In the early days of data, spreadsheets and databases were the most common—and indeed, nearly the only—sources of data. Today, however, data comes in a staggering variety of forms and from an incredible variety of sources. Modern data is comprised of everything from tweets and emails to customer purchase histories and customer service calls. Due to the prevalence of social media, the biggest data growth (about 80% of data) currently consists of video, photos and images, and documents. However, as the Internet of Things becomes more widespread, we can expect to see rapid growth in the amount of data generated from things like wearable fitness devices, smart homes, and self-driving cars.
Perhaps the most subjective attribute of big data, and one that has some particularly tricky implications for data-driven decision-making, is veracity. That is, with so much data coming so quickly from such a wide array of places, how can we be sure it’s all accurate? How can we know that we are interpreting it correctly when most datasets contain significant amounts of abnormalities, biases, and other “noise”? Studies show this is no idle concern. IBM reports that one in every three business leaders does not trust the data and information they rely on to make business decisions. Furthermore, poor data quality is estimated to cost the US economy more than $3 trillion every year.

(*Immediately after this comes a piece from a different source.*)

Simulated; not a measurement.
{"formula": "Ti2Co2PdAl5", "space_group": "P4/mbm", "property": "optical response and colour of a metal", "method": {"name": "r²SCAN", "program": "dft", "known_error": "In our tests on 21 metals, its reflectance near 633 nm missed the measured one by 4 percentage points in the median, but by 19 to 28 in copper, TiN and AuAl₂, and in an earlier test by 38 in VN."}, "notes": ["The spectrum is that of independent particles, without local fields or spin–orbit coupling. The free electrons' damping isn't calculated, but taken as 0.1 eV. The transitions between bands are smeared by 0.1 eV, and their lifetimes, which would smooth peaks and dips, are left out.", "A reflectance is a flat surface's at normal incidence, and the colour is that of its mirror reflection in daylight. They and ε are means over polarisations. The film is free-standing and has that mean ε, and the sunlight is AM1.5G. The sphere is far smaller than the wavelength, and a value for a range is a mean over photon energy.", "The lowest plasmon is taken as the first energy at which ε₁ rises through zero with an ε₂ under 2, or under 5 if that zero is sharp. The strongest peak of energy loss can lie far higher. Over 8 eV ε₁ often grazes zero, so the plasmon can be many eV wide, and another zero could have counted. Its energy hasn't been tested against measurement.", "The remaining notes are on the crystal's structure and ground state.", "r²SCAN puts the magnetic metals Cr, Fe and Co too low in energy beside many of their compounds, so one that has been made can seem unstable, most of all where that element is among its competing phases."], "values": {"unscreened_plasma_energy_of_free_electrons_eV": 3.05, "least_unscreened_plasma_energy_over_polarisations_eV": 2.98, "polarisation_of_plasmon_and_onset": "none, as they are those of the mean ε", "lowest_plasmon_eV": 17.06, "interband_onset_eV": null, "reflectance_percent": {"450 nm": 46, "550 nm": 55, "633 nm": 57, "650 nm": 58}, "permittivity_at_633_nm": {"ε1": -2.2, "ε2": 20}, "interband_ε2": {"0.5 eV": 49, "0.75 eV": 41, "1 eV": 48, "1.25 eV": 39, "1.5 eV": 33, "2 eV": 19, "3 eV": 15, "5 eV": 9.4}, "plasmonic_quality_−ε1/ε2_at_633_nm": 0.11, "colour_CIELAB": {"L*": 78, "a*": 0, "b*": 7, "C*": 7}, "sunlight_absorbed_by_an_opaque_piece_percent": 42, "daylight_through_a_10_nm_film_percent": 25, "width_of_hyperbolic_range_eV": 0.0, "absorption_of_a_small_sphere_in_water_um2_per_um3": {"400 to 700 nm": 15, "700 to 1350 nm": 4.0}, "mean_interband_ε2_from_800_to_2500_nm": 42}, "structure": {"cell": {"a": 8.56, "c": 3.88}, "sites": [["Ti", "4g", 0.1727, 0.6727, 0], ["Co", "4g", 0.3835, 0.8835, 0], ["Pd", "2a", 0, 0, 0], ["Al", "2c", 0, 0.5, 0.5], ["Al", "8j", 0.0731, 0.2072, 0.5]], "relaxed_in": "r²SCAN", "starting_structure": "a calculated one from the Alexandria database"}, "ground_state": {"method": "r²SCAN", "program": "dft", "energy_above_hull_meV_per_atom": 106, "magnetic_order": "none"}, "notes_on_the_results": {"notes": ["The free electrons' plasma energy is 3.05 eV (3.0 across c and 3.2 along c). The mean ε₁ first rises through zero at 0.54 eV, but with an ε₂ of 52 that is too damped to count as a plasmon. The lowest zero that is sharp, or has little loss, is the plasmon at 17.06 eV.", "Up to 8 eV, the mean ε₂ of the transitions between bands has a local peak of 49 at 1.0 eV. It is already over 1 at 0.3 eV, the lowest energy that is looked at, so no onset is given. A clear window, in which it stays under 1 just above the plasmon, is looked for only where the plasmon lies under 5 eV.", "At 633 nm, by axis, ε is −5.0 + 18i across c and 3.4 + 23i along c. Depending on the polarisation, it reflects 58% across c and 53% along c, a contrast of 5 points.", "The absorption of a small sphere of it in water has no strong, clear peak between 0.5 and 5 eV, but rises to 53 μm² per μm³ by 5 eV. The sphere's plasmon needs ε₁ near −3.5 and a small ε₂.", "From 2.48 eV to 3.50 eV, ε₁ is negative for one polarisation and positive for another, and that is the widest of several such stretches. But to count as hyperbolic it has to be larger in size than ε₂ in both, and no such range is 0.05 eV wide. Within that stretch it comes nearest at 3.00 eV, where ε is 3.1 + 15i across c and −2.1 + 17i along c."]}, "run_times": {"this_property": ["r²SCAN single point with independent-particle optics (20 atoms, 275 k-points, 231 bands, k·p interpolation between the k-points): 6.3 min on 4 vCPUs (Intel Xeon)."]}}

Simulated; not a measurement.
{"formula": "Ba7Ge3N2", "space_group": "Cmmm", "property": "orbital make-up of the electronic states", "method": {"name": "r²SCAN, with Löwdin's projections of the states", "program": "our DFT code", "known_error": "In our tests on 61 crystals, our DFT code and VASP agreed within 0.05 eV on a centre and 1 point on a share nine times in ten, but another choice of orbitals often changes a share by 10 to 60% of itself, and typically moves a centre by 0.1 eV, or by 0.3 for an early metal's d and 0.7 for a metal's p."}, "notes": ["Our DFT code projects the states on free atoms' orbitals, made orthogonal by Löwdin's method, and our own script averages over energy, so counts and shares are approximate.", "A shell's centre is the mean energy of the middle 80% of its filled states, over all its element's atoms, and its marks are the means around their 10% and 90% points. Its count includes its share of the bonds, so a formally empty shell has one too.", "What a shell has below the lowest energy that is counted, as in the 2s bands of N, O and F, is left out, so its count can be short.", "Energies are from the Fermi level, and states are counted down to −12 eV, or −17 for Ba 5p and Ge 4s. A shell may have gaps between its marks, so its centre is a mean and needn't be a level. Weight in a distant band can pull a mark far out, and the centre too.", "Densities of states are of both spins, and are converged to about 5%, except beside narrow peaks and in dips. Those at the Fermi level are averaged over about 0.1 eV, so beside a steep edge they take in its tail.", "The rest of the states lies in shells that aren't named, such as most elements' outer s, or in no orbital, as between the atoms. Most metals' empty p shells aren't projected on, so their neighbours' counts and shares take in part of that weight.", "The empty d shell of Ba is projected on for the shares, and not for the counts.", "The d shell of Ba is wide enough to take in part of the neighbours' states, so its weight at the Fermi level can be too high.", "These states are calculated without spin–orbit coupling, which would split Ba 5p."], "structure": {"cell": {"a": 5.171, "b": 26.451, "c": 5.544}, "sites": [["Ba", "2a", 0, 0, 0], ["Ba", "4i", 0, 0.2046, 0], ["Ba", "4i", 0, 0.4094, 0], ["Ba", "4j", 0, 0.112, 0.5], ["Ge", "2c", 0.5, 0, 0.5], ["Ge", "4j", 0, 0.2825, 0.5], ["N", "4i", 0, 0.1095, 0]], "relaxed_in": "r²SCAN", "starting_structure": "a guess, made by putting other elements into a known structure and scaling its cell"}, "values": {"filled_shells": {"Ba 5p": {"electrons_per_atom": 6.0, "centre_eV": -13.56, "lower_mark_eV": -14.4, "upper_mark_eV": -12.5}, "Ge 4s": {"electrons_per_atom": 1.7, "centre_eV": -7.24, "lower_mark_eV": -8.4, "upper_mark_eV": -6.4}, "Ge 4p": {"electrons_per_atom": 3.6, "centre_eV": -1.01, "lower_mark_eV": -2.1, "upper_mark_eV": -0.3}, "N 2p": {"electrons_per_atom": 4.7, "centre_eV": -1.37, "lower_mark_eV": -2.1, "upper_mark_eV": -0.6}}, "states_at_the_fermi_level_per_eV_per_atom": 0.16, "mean_states_per_eV_per_atom_in_ranges_from_the_fermi_level": {"−1.5 to 0 eV": 0.95, "−0.3 to 0 eV": 0.36, "0 to 0.3 eV": 0.16, "0 to 1.5 eV": 0.32}, "shares_at_the_fermi_level_percent": {"Ge 4p": 53, "Ba 5d": 32, "N 2p": 4, "Ge 4s": 4, "the rest": 8}, "states_at_the_fermi_level_per_eV_per_atom_of_its_element": {"Ba 5d": 0.085, "Ge 4s": 0.023, "Ge 4p": 0.33, "N 2p": 0.035}}, "ground_state": {"method": "r²SCAN", "program": "our DFT code", "energy_above_hull_meV_per_atom": 111, "magnetic_order": "none"}, "notes_on_the_results": {"notes": ["Within 1.5 eV of the Fermi level the density of states, per eV and atom and averaged over about 0.1 eV, is highest (1.61) at −0.65 eV. It stays above half of that from −1.33 to −0.33 eV. Within 1.5 eV of the Fermi level it is lowest (0.077) at +0.50 eV."]}, "run_times": {"this_property": ["Our DFT code, r²SCAN single point with density of states, 2 runs (12 atoms, 7×7×7 k-mesh, 2,028-point k-mesh for the density of states): 84 s each on 16 vCPUs (AMD EPYC).", "Of these, the runs added for the analysis of the shells (methods run: r²SCAN) used 22 vCPU-minutes.", "Of these, the runs added for the analysis of the Fermi level (methods run: r²SCAN) used 22 vCPU-minutes.", "A calculation may also rest on runs that weren't added for it."]}}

Despite the fact that big data underpins so much of our world, the uncertainty associated with its reliability is an attribute that is vital and should not be overlooked.
The fifth V?
While these four characteristics are the main factors that define big data, it’s the so-called “fifth V” where the true potential of big data lies. This last V stands for value or the ability to leverage the insights generated by superior analytics capabilities to achieve greater value across all sectors and activities. Indeed, the “fifth V” represents what is perhaps the most important aspect to understand about big data: that it is only as useful as the actionable insights we can draw from it.